Poor motivation on the part of Gulf locals has been the catch call of private sector organizations in their response to the criticism that they are doing little to recruit and retain local workers. Much attention is focused on the fact that locals from these countries with extremely high GDPs enjoy the luxury of a range of generous social welfare benefits. This “curse of entitlement,” it is argued, has led to the development of a certain mindset in terms of how much local workers are prepared to do and for what salary.34 The economic security they enjoy as citizens of high GDP countries makes it less attractive for them to enter the private sector or engage in entrepreneurship.35 However, there is increasing evidence that a new breed of motivated graduates has sprung up in the Gulf, and they have shown themselves to be both qualified and willing to take the reins of their countries’ economic development.36
False Implementation of Localization Requirements
The government directive to recruit a set percentage of locals in various sectors has led Gulf-based companies to find ways around this obligation. Many have developed fraudulent practices to allow them to continue operations as normal and avoid penalties for noncompliance while not, in fact, fulfilling the set quotas. The UAE, for example, has seen the advent of “ghost Emiratization” which refers to the practice of paying locals a monthly sum, usually about AED2,000 (US$545) to AED4,000 (US$1,090), to allow their names to appear on the company’s list of employees even though they have never worked for the company. A variation of this practice is to offer local university students bursaries of a similar sum and classify them as employees even though no employment will ever be offered to them.37
In Oman, “fake Omanization” occurs whereby locals are hired simply to fulfill the given quota and thereby allow the hiring company to obtain a visa for a new expatriate worker.38 In Saudi Arabia, private sector companies have been found to be fraudulently registering family members as employees.39 Speculation in Kuwait is that as many as 20,000 Kuwaiti citizens are paid KD250 (US$825) per month to allow their names to be falsely included on companies’ employee lists.
Two-Tier Workforce
Localization has established a particular workplace reality that managers have to cope with, namely, a two-tier workforce consisting of expatriates who are employed within the realm of a free labor market and locals who are often employed primarily to fulfill the quotas set by governments. The imbalance between expatriate workers from countries with low income potential and local workers whose expectations are naturally higher given the considerable economic health of their countries, makes for a starkly heterogeneous workforce.
Another significant issue is that the GCC countries rarely offer citizenship to foreign residents, regardless of the length of their residence in the country; so expatriate workers have little sense of long-term security. For the majority of Asians and those of other nationalities from countries with poor economic health and adverse work conditions, the opportunity of a job in the Gulf is highly prized and represents an enormous financial advantage over work in their home countries. This sense of advantage is strongly felt, as workers in many of their home countries suffer from deteriorating conditions and rights.40 These facts make such members of the workforce highly compliant and keen to retain their positions at all costs.

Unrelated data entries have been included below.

Ga 5.551 5.779 16.471
N 10.098 7.602 16.649
Ga 8.135 7.582 16.712
Sc 2.89 7.582 16.857
N 4.96 7.579 16.89
Sc 0.296 2.752 17.49
N 2.376 2.683 17.564
Ga 5.519 2.69 17.584
N 7.492 2.744 17.575
N 4.889 4.541 17.848
Ga 8.116 4.573 17.844
Ga 2.935 4.518 17.879
N 10.069 4.674 17.877
N 7.539 8.318 18.435
Sc 0.222 8.244 18.569
Ga 5.565 8.265 18.59
N 2.308 8.267 18.722
Ga 8.107 10.117 18.929
Ga 2.948 10.09 18.985
N 4.907 10.066 18.965
N 10.057 10.174 19.017
Ga 5.494 5.135 19.602
N 7.423 5.116 19.551
Ga 0.346 5.176 19.632
N 2.329 5.19 19.64
N 10.043 6.917 20.001
Ga 2.999 7.022 20.043
N 5.001 7.019 20.041
Sc 7.981 7.029 20.006
N 7.444 10.583 20.685
N 2.306 10.718 20.74
Ga 5.511 10.682 20.706
Ga 0.341 10.753 20.724
N 4.871 3.888 20.964
Sc 8.146 3.881 21.03
Ga 2.906 3.932 21.051
N 10.245 3.967 21.083
Sc 0.296 7.633 21.777
N 2.389 7.643 21.778
Ga 5.529 7.685 21.856
N 7.489 7.671 21.938
Ga 2.965 9.486 22.139
Ga 8.1 9.505 22.146
N 10.051 9.563 22.081
N 4.913 9.516 22.158
Ga 0.353 4.577 22.867
N 2.358 4.566 22.864
Sc 5.439 4.565 22.856
N 7.508 4.591 22.851
Ga 2.928 6.45 23.208
Ga 8.139 6.375 23.241
N 10.098 6.359 23.274
N 4.864 6.517 23.255
Sc 0.292 10.12 23.933
N 2.378 10.083 23.902
Ga 5.524 10.108 23.938
N 7.497 10.211 23.869
Ga 8.128 3.399 24.245
Ga 2.933 3.277 24.277
N 10.086 3.415 24.273
N 4.87 3.257 24.362
N 2.271 7.083 24.924
N 7.466 6.912 24.962
Ga 0.312 7.001 24.977
Ga 5.529 7.008 25.009
Ga 2.96 8.87 25.323
Sc 8.044 8.83 25.356
N 10.119 8.797 25.417
N 4.945 8.857 25.369
N 2.258 3.815 26.024
Ga 0.308 3.911 26.029
N 7.471 3.986 25.98
Ga 5.531 3.926 26.062
N 10.113 5.72 26.304
Ga 8.138 5.765 26.345
Sc 2.882 5.763 26.421
N 4.958 5.771 26.426
N 2.317 9.44 27.123
Ga 0.349 9.489 27.119
N 7.401 9.403 27.227
Ga 5.48 9.467 27.176
Ga 2.891 11.276 27.432
N 4.909 11.319 27.443
N 10.194 11.314 27.441
Sc 8.084 11.303 27.459
N 7.607 6.444 28.109
Sc 0.166 6.425 28.164
Ga 5.56 6.431 28.15
N 2.267 6.436 28.262
Ga 2.892 8.218 28.548
N 4.877 8.202 28.524
N 10.083 8.37 28.513
Ga 8.104 8.261 28.575

The alloy with the wall at one place (81 Ga, 108 N and 27 Sc atoms), relaxed in r2SCAN+rVV10:
216
Lattice="10.4322 0 0 0 8.6296 0 0.0375 3.0546 28.9341" pbc="T T T"
Ga 4.784 0.292 0.348
Ga 10.04 0.216 0.392
N 2.793 0.268 0.371
N 8.07 0.175 0.471
N 5.359 2.106 0.715
N 0.144 2.003 0.753
Ga 2.153 2.066 0.758
Sc 7.466 2.084 0.791
Ga 4.809 5.812 1.437
N 2.78 5.834 1.473
N 7.951 5.777 1.538
Sc 10.062 5.853 1.539
N 5.44 7.628 1.639
Ga 7.383 7.617 1.787
Ga 2.186 7.679 1.78
N 0.251 7.766 1.844
N 2.776 2.719 2.505
Ga 4.755 2.761 2.456
Sc 10.073 2.693 2.614
N 8.008 2.779 2.639
N 5.381 4.578 2.832
Ga 2.223 4.589 2.894
Ga 7.356 4.559 2.924
N 0.304 4.593 3.025
Sc 4.848 8.276 3.524
N 8.015 8.367 3.514
N 2.766 8.247 3.561
Ga 10 8.294 3.591
Ga 2.21 1.452 3.931
N 5.411 1.62 3.895
N 0.281 1.378 4.039
Ga 7.369 1.548 3.978
Ga 4.785 5.161 4.613
N 8.08 5.049 4.675
N 2.823 5.205 4.658
Ga 10.033 5.167 4.729
N 5.498 6.921 4.921
N 0.102 7.045 5.045
Ga 2.119 7.044 4.966
Sc 7.554 7.01 5.022
N 2.795 2.116 5.676
Ga 4.783 2.163 5.65
N 7.984 2.088 5.757
Sc 10.059 2.108 5.824
N 5.418 3.973 6.029
Ga 7.382 3.92 6.091
Ga 2.213 3.958 6.057
N 0.271 4.065 6.168
Sc 4.854 7.612 6.737
N 2.769 7.691 6.685
Ga 9.989 7.629 6.885
N 5.471 0.921 6.959
N 8.013 7.672 6.95
Ga 2.175 0.87 7.096
Ga 7.404 0.886 7.161
N 0.219 0.777 7.282
N 2.866 4.444 7.82
Ga 4.821 4.539 7.805
N 8.035 4.566 7.847
Ga 9.989 4.583 7.9
Sc 2.208 6.367 8.199
N 5.418 6.329 8.284
N 0.131 6.399 8.281
Ga 7.388 6.38 8.281
N 2.778 1.504 8.822
Sc 4.855 1.51 8.822
N 8.004 1.496 8.942
Ga 9.977 1.462 8.972
Ga 2.138 3.29 9.225
N 5.517 3.406 9.18
N 0.166 3.311 9.28
Ga 7.437 3.353 9.261
Ga 4.816 6.976 10.031
N 8.017 7.002 10.033
Ga 9.956 7.014 10.033
N 2.864 6.928 10.084
N 5.478 8.768 10.219
Ga 7.421 8.839 10.319
Sc 2.182 8.869 10.347
N 0.086 8.862 10.388
N 2.709 3.902 11.009
Sc 4.793 4.025 11.005
N 8.04 3.956 11.044
Ga 10.007 3.938 11.062
Ga 2.139 5.699 11.39
N 0.15 5.765 11.38
Ga 7.422 5.786 11.418
N 5.455 5.901 11.487
Sc 5.01 9.432 12.116
N 7.934 9.502 12.12
Ga 9.964 9.535 12.105
N 2.896 9.574 12.11
N 0.203 2.694 12.443
Ga 2.216 2.687 12.436
N 5.448 2.738 12.396
Ga 7.412 2.743 12.431
N 2.199 6.241 13.255
Ga 0.232 6.357 13.253
N 7.521 6.389 13.274
Ga 5.517 6.444 13.353
Sc 2.762 8.199 13.63
Ga 8.108 8.177 13.599
N 10.129 8.214 13.555
N 4.847 8.18 13.756
Ga 0.303 3.314 14.3
N 2.36 3.281 14.33
Sc 5.37 3.339 14.339
N 7.474 3.397 14.253
N 10.081 5.121 14.643
Ga 8.127 5.158 14.639
Ga 2.876 5.13 14.669
N 4.825 5.279 14.731
N 7.458 8.735 15.313
Ga 0.265 8.877 15.31
Ga 5.512 8.78 15.45
N 2.2 8.944 15.461
N 10.099 2.064 15.616
Sc 8.031 2.058 15.692
Ga 2.93 2.069 15.788
N 4.914 1.97 15.861
N 2.217 5.655 16.435
N 7.494 5.747 16.409
Ga 0.271 5.771 16.398
Ga 5.536 5.778 16.473
N 10.082 7.603 16.645
Ga 8.115 7.578 16.719
Sc 2.886 7.594 16.86
N 4.959 7.584 16.885
Sc 0.285 2.747 17.491
N 2.365 2.685 17.567
Ga 5.509 2.684 17.587
N 7.482 2.744 17.586
N 4.878 4.537 17.842
Ga 8.106 4.575 17.845
Ga 2.924 4.523 17.872
N 10.063 4.67 17.872
N 7.529 8.323 18.435
Sc 0.211 8.243 18.569
Ga 5.555 8.266 18.584
N 2.299 8.268 18.722
Ga 8.1 10.118 18.935
Ga 2.939 10.092 18.989
N 4.897 10.065 18.969
N 10.049 10.173 19.014
Ga 5.485 5.135 19.599
N 7.415 5.117 19.554
Ga 0.34 5.176 19.634
N 2.322 5.19 19.639
N 10.033 6.916 19.995
Ga 2.992 7.022 20.043
N 4.994 7.019 20.04
Sc 7.971 7.03 20.006
N 7.437 10.583 20.69
N 2.299 10.719 20.743
Ga 5.504 10.681 20.708
Ga 0.334 10.753 20.727
Ga 2.899 3.933 21.05
N 4.864 3.889 20.963
Sc 8.139 3.882 21.031
N 10.239 3.967 21.079
Sc 0.289 7.633 21.776
N 2.383 7.643 21.778
Ga 5.523 7.685 21.855
N 7.483 7.671 21.939
Ga 2.959 9.486 22.141
Ga 8.095 9.504 22.149
N 10.045 9.562 22.077
N 4.908 9.516 22.16
Ga 0.348 4.578 22.868
N 2.353 4.566 22.865
Sc 5.434 4.566 22.855
N 7.503 4.592 22.852
Ga 8.134 6.375 23.242
Ga 2.923 6.45 23.208
N 10.094 6.359 23.268
N 4.859 6.517 23.256
Sc 0.288 10.12 23.935
N 2.374 10.084 23.904
Ga 5.52 10.108 23.939
N 7.493 10.211 23.872
Ga 8.124 3.399 24.246
Ga 2.93 3.278 24.278
N 10.082 3.416 24.267
N 4.867 3.258 24.362
N 2.269 7.084 24.925
N 7.463 6.913 24.963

On the other hand, locals are in a very different situation. As citizens, they have the right to residence regardless of their employment situation, they are often paid higher salaries as mandated by government regulation, they enjoy generous social welfare packages, and their dismissal is much more complicated than that of an expatriate worker. However, this does not mean that their experience in the workplace is more positive. In the private sector, they constitute a tiny minority within the expatriate-dominated workplace and often experience considerable alienation both from coworkers and from management.41 Many find they are snubbed and experience comments such as “What are you doing here? You don’t need the money.” Such attitudes on the part of expatriate workers reflect the concern of many of them that localization policies signal that their jobs are under threat from locals.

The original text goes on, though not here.